Inflation and Disinflation. “Core inflation in the U.S. is expected to remain steady at about 1.5%, well below the Federal Reserve’s 2% target. Meanwhile, the global backdrop is disinflationary. In 2015, we expect Japan to focus on ending deflation, while Europe faces a major threat of outright deflation, which if it occurs, could trigger another debt crisis.”

Headwinds for Commodities. “We see downside risks to energy prices on the back of OPEC’s decision to allow the market to ‘stabilize itself.’ This could result in lower oil prices but also higher price volatility. Our Brent crude oil forecast is reduced for an average of $77 per barrel, and our WTI forecast is reduced to $72 per barrel in 2015. The combination of a strong U.S. dollar, higher interest rates and relatively subdued growth should keep other commodity prices in check in 2015.”

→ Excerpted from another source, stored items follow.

[DFT (LDA)] Nb4AlGeC2 (space group P-6m2) (remark: doubtful: it includes the strain energy of another functional's geometry): E_f = -0.6 eV per atom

Simulation summary

yttrium zirconate pyrochlore | r2SCAN shifted to the HSE06 gap | static index of refraction (electronic only) 2.01 | clamped-ion dielectric permittivity ε(∞) 4.05 | optical constant n at 589 nm 2.05 | constringence 40 | photon energy at which the direct absorption coefficient reaches 1 μm⁻¹ 5.20 eV | calculated absorption onset energy minus bandgap 0.78 eV
HfCoZn3 in P21/m, No. 11 | r2SCAN | absorption cross section per unit volume of a small sphere in water from 400 to 700 nm 13 μm²/μm³ | absorption cross section per unit volume of a small sphere in water from 700 to 1350 nm 4.2 μm²/μm³
RbK3Au2Bi2 in Pm, No. 6 | r2SCAN+rVV10 | mh* at 14° from [101] 1.4 m_0 | mh* along b 1.5 m_0 | mh* at 17° from [10−1] 3.1 m_0
Na2CrHf2S6 in C2/m, No. 12 | r2SCAN shifted to the HSE06 gap | calculated absorption onset energy minus bandgap 0.10 eV | photon energy at which the direct absorption coefficient reaches 10 μm⁻¹ 1.67 eV | absorption coefficient at 589 nm from direct transitions 12 per μm | ideal solar cell efficiency η (thickness L = 0.5 μm, direct absorption) 27.5 %
RuPt4 in I4/m, No. 87 | r2SCAN | volume per atom 14.9 Å3/atom
TaFePt2 in P4/mmm | r2SCAN | volume per atom 14.8 Å3/atom
Rh6Al5Si in Immm | r2SCAN | interband imaginary permittivity ε″ at 3 eV 11 | interband imaginary permittivity ε″ at 5 eV 5.2
Gd2Co2Al in Immm, No. 71 | r2SCAN | real part of the relative permittivity at 633 nm -1.0 | imaginary permittivity ε″ at 633 nm 20
Ca10(CO3)(PO4)6 in P1 | r2SCAN | distance between the nearest carbon and oxygen atoms 1.26 angstrom | distance between the nearest phosphorus and oxygen atoms 1.53 angstrom | distance between the nearest calcium and oxygen atoms 2.28 angstrom
Ni2FeSnO6 in R3, No. 146 | r2SCAN+U | magnetic moment at the Fe site 3.97 μ_B
Ra2GdAg5S6 in C2/m, No. 12 | HSE06 | calculated Eg (direct) 2.30 eV | calculated band gap including spin-orbit coupling 2.29 eV
CoHfF6 in C2/m, No. 12 | r2SCAN+U+rVV10 | main component Vzz of the EFG tensor at Co -9.16 ×10²¹ V/m² | EFG asymmetry (Co) 0.08 | Co NQCC (absolute value) 93.1 MHz | highest ν_NQR(Co) 19.9 MHz | main component Vzz of the EFG tensor at Hf 21.6 ×10²¹ V/m² | EFG asymmetry (Hf) 0.93
Ca3NiPt8 in R-3m, No. 166 | r2SCAN | N(EF) 0.56 per eV per atom
BaPd3Zn2 in P6/mmm | r2SCAN | real part of the relative permittivity at 633 nm -0.74 | imaginary permittivity ε″ at 633 nm 17
AgIn4F12 in I4/mmm, No. 139 | r2SCAN | real part of the relative permittivity at 633 nm 0.32 | imaginary permittivity ε″ at 633 nm 0.22
In11S16 in P-4m2, No. 115 | r2SCAN | average net Bader charge per In atom 1.40 e | average net Bader charge per S atom -0.96 e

DFT results

Formula; System; Functional; Remark; Result
H adatom on Rh(111) already carrying 4.0 NH species/nm²; surface cell area 1.01 nm²; optB88-vdW//rev-vdW-DF2; the same calculation in rev-vdW-DF2 missed its lab check on clean surfaces; "H2(g)-referenced formation energy -0.38 eV; shift in adsorption energy vs. the clean surface (positive if weaker) 0.08 eV"
Ta(CH3O)N adsorbed on the N-terminated (10-11) surface of ε-TaN; -; r²SCAN+rVV10//rev-vdW-DF2; the same calculation in rev-vdW-DF2 missed its lab check; E_form (ref. Ta(s), CH4(g), H2O(g), NH3(g), H2(g)) -1.64 eV
RuHCl(CO)3 on the (0001) surface of ruthenium; -; rev-vdW-DF2; "this method missed its lab check; a ligand is bound by another atom than usual; some starts fell apart, so it may be short-lived"; E_form (ref. Ru(s), CH4(g), H2O(g), HCl(g), H2(g)) 2.01 eV
CF3C(O)CC(O)CF2O on the (111) surface of copper; -; optB88-vdW//rev-vdW-DF2; the same calculation in rev-vdW-DF2 missed its lab check; formation energy ΔEf with respect to gaseous H2O, CH4, HF and H2 9.80 eV
F_i defect in amorphous In-Ga-Zn oxide, cation ratio In:Ga:Zn = 3:2:1; at a site where it rests at charge -1 as a fluoride ion, with F bonded to Zn at 2.07 Å, Ga at 2.16 Å, In at 2.33 Å, Fermi level at the conduction band minimum, against ½F2; DFT-r2SCAN; "a learned potential made the glass; not checked against measurements; one site in one model"; energy required to form the defect in charge state -1 -3.02 eV
Hf(HBr)(NH) adsorbed on Hf/N-terminated HfN(100); -; r²SCAN+rVV10//rev-vdW-DF2; "the same calculation in rev-vdW-DF2 missed its lab check; the program warned about an electronic state; a pose with a barely broken bond is lower; some starts fell apart, so it may be short-lived"; formation energy referenced to solid Hf and gas-phase HBr, NH3 and H2 -0.72 eV
interstitial H in amorphous InGaZnO4 (cooled at 3 K/ps); mean over sites, Fermi level at the conduction band minimum, against ½H2; DD-PBE0; "a learned potential made the glass; not checked against measurements"; "energy required to form the defect in charge state +1 -0.30 eV; ΔEf for q = -1, considering only hydridic H for q = -1 0.77 eV"
SiCl2N(CH3)2 adsorbed on Co/Si-terminated CoSi(100); -; rev-vdW-DF2; this method missed its lab check; E_f vs. CH4(g), NH3(g), SiH4(g), HCl(g) and H2(g) -2.33 eV
Ti(CH3CH(CH3)O)(CH3C(CH3)O) adsorbed on N/Ti-terminated TiN(100); -; optB88-vdW//rev-vdW-DF2; the same calculation in rev-vdW-DF2 missed its lab check; formation energy referenced to solid Ti and gas-phase CH4, H2O and H2 1.16 eV
CCCC adsorbed on Si-terminated TaSi2(10-12); -; RPBE//rev-vdW-DF2; the same calculation in rev-vdW-DF2 missed its lab check; formation energy w.r.t. CH4(g) + H2(g) 6.93 eV
CCCCC adsorbed on Si-terminated NbSi2(10-12); -; r²SCAN+rVV10//rev-vdW-DF2; the same calculation in rev-vdW-DF2 missed its lab check; formation energy w.r.t. CH4(g) + H2(g) 8.78 eV
one added water molecule (whole or as two hydroxyls) in amorphous Ga-Zn oxide (Ga:Zn = 5:1); at a site beside a void where it rests at charge 0 as two hydroxyls, with O bonded to Ga at 1.90 Å, Ga at 1.93 Å, Zn at 2.18 Å, and O bonded to Ga at 1.89 Å, Fermi level at the conduction band minimum, against water vapour; HISS; "a learned potential made the glass; not checked against measurements, and a related check on crystals missed; without dispersion; one site in one model; includes a lasting rearrangement of the glass"; energy required to form the defect in charge state 0 -0.85 eV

Related, the bank expects the U.S. energy boom to moderate. “Total U.S. energy production continues to be driven by substantial shale production; however, most shale oil projects generate very little free cash flow, which means that output is highly price-sensitive. The steep price drop will impact operations of small, levered shale producers. Thus we see U.S. shale oil output growth dropping down to half of this year’s levels.”

Credit Market Pressures. “We expect next year to bring an end to an unprecedented five-year reach for yield trade as investment-grade credit spreads widen to 140 basis points with total returns close to zero. A paradigm shift in U.S. high-yield outlook should occur in 2015 with returns in the low single-digit range, as investors demand a higher premium for liquidity. Defaults should rise moderately to about 2.0-2.5%. Investment-grade and high-yield issuance is expected to decline by 10-15% next year on less refinancing activity.”

Despite all of the above factors, BofA Merrill Lynch still predicts that the Standard and Poor’s 500 (currently at 2053) will rise to 2200. “While we believe the era of excess returns and excessively low volatility is in the past, the secular bull market in stocks should continue. Expected gains in the year ahead imply a price return of approximately 6%, in line with an anticipated modest deceleration in earnings growth,” the bank’s research team said.